I’m sure you will have come across someone who has bad luck follow them? If something disastrous is going to happen today, that person will be there.
They’ll be the one in the car crash, or witnessing an awful accident. They’ll be the one who gets robbed, their dog gets run over, and their roof springs a leak – perhaps all in the one day. Novice hairdresser’s first cut? Check. Parcel lost in the post? Check. Double booked holiday villa? Check.
Then there’s the other extreme, the lucky person who always gets a prize in the raffle, who finds 50 percent off bargains in their size, who drives past the mountain seconds before a landslide and misses it. That’s the one who, to coin a phrase, falls down a sewer and comes up smelling of roses!

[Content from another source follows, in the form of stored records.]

First-principles data

Crystal & Symmetry & System & Functional & Remark & Highest optical phonon frequency at Γ [cm-1] & expt. \\
\hline
inverse spinel Fe$_{3}$O$_{4}$ & - & -3% uniaxial strain along [001] & DFT-PBEsol & doubtful; without LO-TO splitting & 631 & unstrained Fe3O4 (cubic inverse spinel, Fd-3m): highest zone-centre phonon 668 cm⁻¹ (single crystal, Raman spectroscopy) \\
Ca$_{2}$Rh & I4/mmm & - & optB88-vdW & without LO-TO splitting & 226 & - \\
LiZrRuP & F-43m & - & DFT-PBEsol & without LO-TO splitting & 417 & - \\
hcp Ag & P63/mmc & +1.5% shear strain between [11-20] and [0001] & PET-OMAD-S (machine-learned potential) & without LO-TO splitting & 171 & - \\
CsMgSbBr6 & P312 & at 3 GPa & DFT-r2SCAN & without LO-TO splitting & 269 & - \\
BaCuAlSi$_{2}$ & I-4m2 & +0.8% uniaxial strain along [001] & DFT-HSE06 & without LO-TO splitting & 360 & - \\
ordered In$_{0.25}$Ga$_{0.25}$Al$_{0.5}$N & Pmm2 & - & DFT-PBEsol & without LO-TO splitting & 702 & - \\
CrB-type VB & - & - & vdW-DF3-opt2 & without LO-TO splitting & 780 & - \\
Cd5SSe3Te & R3m & -2.4% uniaxial strain along [11-20] & DFT-r2SCAN & without LO-TO splitting & 277 & - \\
BaSrH$_{3}$Cl & C2/m & - & DFT-r2SCAN & without LO-TO splitting & 1039 & - \\
β-Lu$_{2}$Si$_{2}$O$_{7}$ & - & at 16 GPa & DFT-r2SCAN & without LO-TO splitting & 1153 & - \\
ordered Ba$_{0.5}$Ca$_{0.5}$O & P6$_{3}$/mmc & - & DFT-PBEsol & without LO-TO splitting & 488 & - \\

Calculated properties

Formula & Space group & Case & Method & Remark & E$_{surf}$ [J/m²] \\
\hline
SrAg$_{2}$GeSi & I4mm, No. 107 & (100) face, 8.7 Å thick film & HISS & doubtful: it includes the strain energy of another functional's geometry & 0.96 \\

We ran HISS on Al2CuNi3Ti2 (P3m1) and found that its density of states within about 0.4 eV of the Fermi energy is 0.331 states/eV per atom.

{"compound": "MgAu2Ga", "space_group": "P63/mmc", "system": "(10-10) surface, 11.4 Å film", "method": "LDA", "electron work function [eV]": 4.25}
{"compound": "mercury lead bromide (HgPb2Br4)", "space_group": "C2/m, no. 12", "system": "(110)-oriented surface, thickness t = 12.7 Å", "method": "HSE06", "ionization potential [eV]": 6.26}
{"compound": "Ti5WCo4", "space_group": "P4/mmm", "system": "(110) surface, 8.5 Å film", "method": "r2SCAN+rVV10", "surface energy γ [J m⁻²]": 2.43}
{"compound": "Al1 Cl1 H4 Na2 O4", "space_group": "P4/nmm, no. 129", "system": "neutral sodium-on-aluminum antisite defect (Na_Al), relative to the pure elements, supercell of 48 atoms", "method": "PBEsol+D3(BJ)", "remark": "doubtful: it includes the strain energy of another functional's geometry", "defect formation energy [eV]": 9.00}
{"compound": "intermetallic Ni3Cu", "space_group": "R-3m, no. 166", "system": "(11-20)-oriented surface, thickness t = 4.9 Å", "method": "PBEsol", "average nearest-neighbor distance [Å]": 2.382, "slab thickness between the outermost nuclei [Å]": 3.649, "shortest nearest-neighbor distance [Å]": 2.361}
{"compound": "CuZnP2O7", "space_group": "C2", "method": "r2SCAN", "largest on-site spin moment [μB]": 0.740}
{"compound": "C1 Hf1 Nb1 Sn1", "system": "(10-10) slab, thickness ≈ 8 Å, Ge substituted for the outermost Sn", "method": "LDA", "calculated VBM–CBM gap [eV]": 0.00}
{"compound": "B4 C2 Co1 Rh3 Y2", "space_group": "C222, no. 21", "method": "OFR2", "calculated VBM–CBM gap [eV]": 0.00}
{"compound": "Nb6Mn3O11", "space_group": "P-3m1", "method": "PBEsol+DMFT", "remark": "not the ground state", "max. long-lived d moment (PM state) [μB]": 4.814, "max. d-shell μ_inst [μB]": 4.833}
{"compound": "TaW2MoSe8", "space_group": "P-6m2", "system": "neutral Se vacancy (site 2 of 4), 36-atom cell", "method": "r2SCAN-L", "electronic density of states near the Fermi level (within about 0.4 eV) [states/eV per atom]": 0.229}
{"compound": "double perovskite Ba2HoTaO6", "method": "MS1", "total magnetic moment per atom [μB per atom]": 0.40}
{"compound": "intermetallic La8Ir3PdAu4", "space_group": "R-3m, no. 166", "system": "neutral lanthanum vacancy (V_La) (next to 3 Au, 2 Ir and 1 Pd), simulation box of 32 atoms", "method": "r2SCAN", "average displacement of first-nearest-neighbor atoms away from the defect site [Å]": -0.854, "max. displacement of host atoms [Å]": 1.631}
{"compound": "intermetallic La2Zn2In", "space_group": "P4/mbm, no. 127", "system": "(100)-oriented surface, thickness t = 10.8 Å", "method": "PBEsol", "electronic density of states near the Fermi level (within about 0.2 eV) [states/eV per atom]": 0.833}
{"compound": "titanium vanadium chloride (TiVCl6)", "space_group": "C2/m, no. 12", "system": "cobalt-for-vanadium substitution (Co_V), site fraction 1/4", "method": "r2SCAN+rVV10", "calculated largest E_g near the Fermi energy [eV]": 0.496, "calculated occupied-unoccupied gap [eV]": 0.496}
{"compound": "palladium nickel silicide (PdNi2Si3)", "space_group": "P4mm, no. 99", "method": "r2SCAN+SOC", "electronic density of states near the Fermi level (within about 0.4 eV) [states/eV per atom]": 0.284}
{"compound": "intermetallic Ag4Zn3", "space_group": "Cmmm, no. 65", "system": "neutral silver vacancy (V_Ag) (15-fold site), simulation box of 28 atoms", "method": "r2SCAN", "electronic density of states near the Fermi level (within about 0.4 eV) [states/eV per atom]": 0.309}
First-principles data

Within GGA-PBEsol, Ni5Cu2Au2 [Immm] is found to have a formation energy from the elements of 0.06 eV/atom.
Within r²SCAN, Ag3Te [Pm-3m] is found to have an atomic volume of 20.1 Å3/atom.
A neutral Ge vacancy in SrRhGe2Si [I4mm] (25-atom cell) was studied in HSE, where its N(E) within ~0.4 eV of EF equals 0.348 states/eV per atom.
A neutral U-on-Cd antisite in UCdO4 [Cmmm] (24-atom cell) was studied in DD-PBE0 (remark: doubtful), where its theoretical widest DOS gap near the Fermi level EF equals 1.030 eV.
Within r²SCAN, 2H-VSe2 [P63/mmc] is found to have a largest atomic spin magnetic moment of 1.102 Bohr magnetons.
Within r²SCAN, a VMn2Al5(1 0 0) slab [I4/mmm] (3.8 Å film) (remark: doubtful: it includes the strain energy of another functional's geometry) is found to have a surface energy γ of 1.85 J m-2.
a Sc4CN(0 1 0) slab [C2/m] (4.9 Å film) was studied in MACE-MPA-0 (machine-learned potential), where its surface energy γ equals 1.63 J m-2.
Within r²SCAN, a bromine-for-selenium substitution in Hg2SeTe [P-4m2] (1 in 8) is found to have an energy of substitution of -0.19 eV.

Simulation summary

Compound; Case; Method; Remark; Solute contribution to the specific grain boundary resistance [fΩ m²]; Resistance–area product (RA) [fΩ m²]; Average probability of electron reflection [%]; G/A (Landauer) [×10¹⁵ S/m²]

Let’s pick up this idea for this week’s creative writing prompt/exercise.
Find a way for these two characters to meet, Lucky Jim and Desperate Dan. What happens when the paths of these two people cross? How do they respond to each other? What happens? What has happened? This is for you to write a short story. Try up to 3,000 words this time, which gives you plenty of scope to develop an interesting scenario.
Don’t forget the old mantra of who, why, where, what, when and how? And try to have some of the action explained through dialogue – the characters talking to each other can move the story quickly along without the writer (you!) having to labour over hefty descriptions.
Of course, most people aren’t stuck in the extremes of good or bad fortune – they muddle along with bits of both – but for the purposes of storytelling, we need these two lucky/unlucky types to get together.
Off you go – get writing!
Remember, the first draft is unlikely to be the one good enough to send out, you need to work on it. And as I’ve said before, try reading it aloud to highlight clunky or unnecessary language. Then, when you’re happy with your output, try sending it off to a literary journal for publication.
You shouldn’t have to pay to submit to a magazine, and if you are successful you may get paid – or at least receive a contributor’s copy. You’re doing this for the prestige, to build up a track record of publication. Most literary journals run on a shoestring, so we’ll let them off using your lovingly crafted words for their financial gain because they might only be breaking even. That’s a discussion for another day. But please don’t submit to magazines full of advertising (that’s income for them) and with a cover price (more revenue) and a presence at the corner shop/newsagent. They’re just exploiting you if you give them your work for free.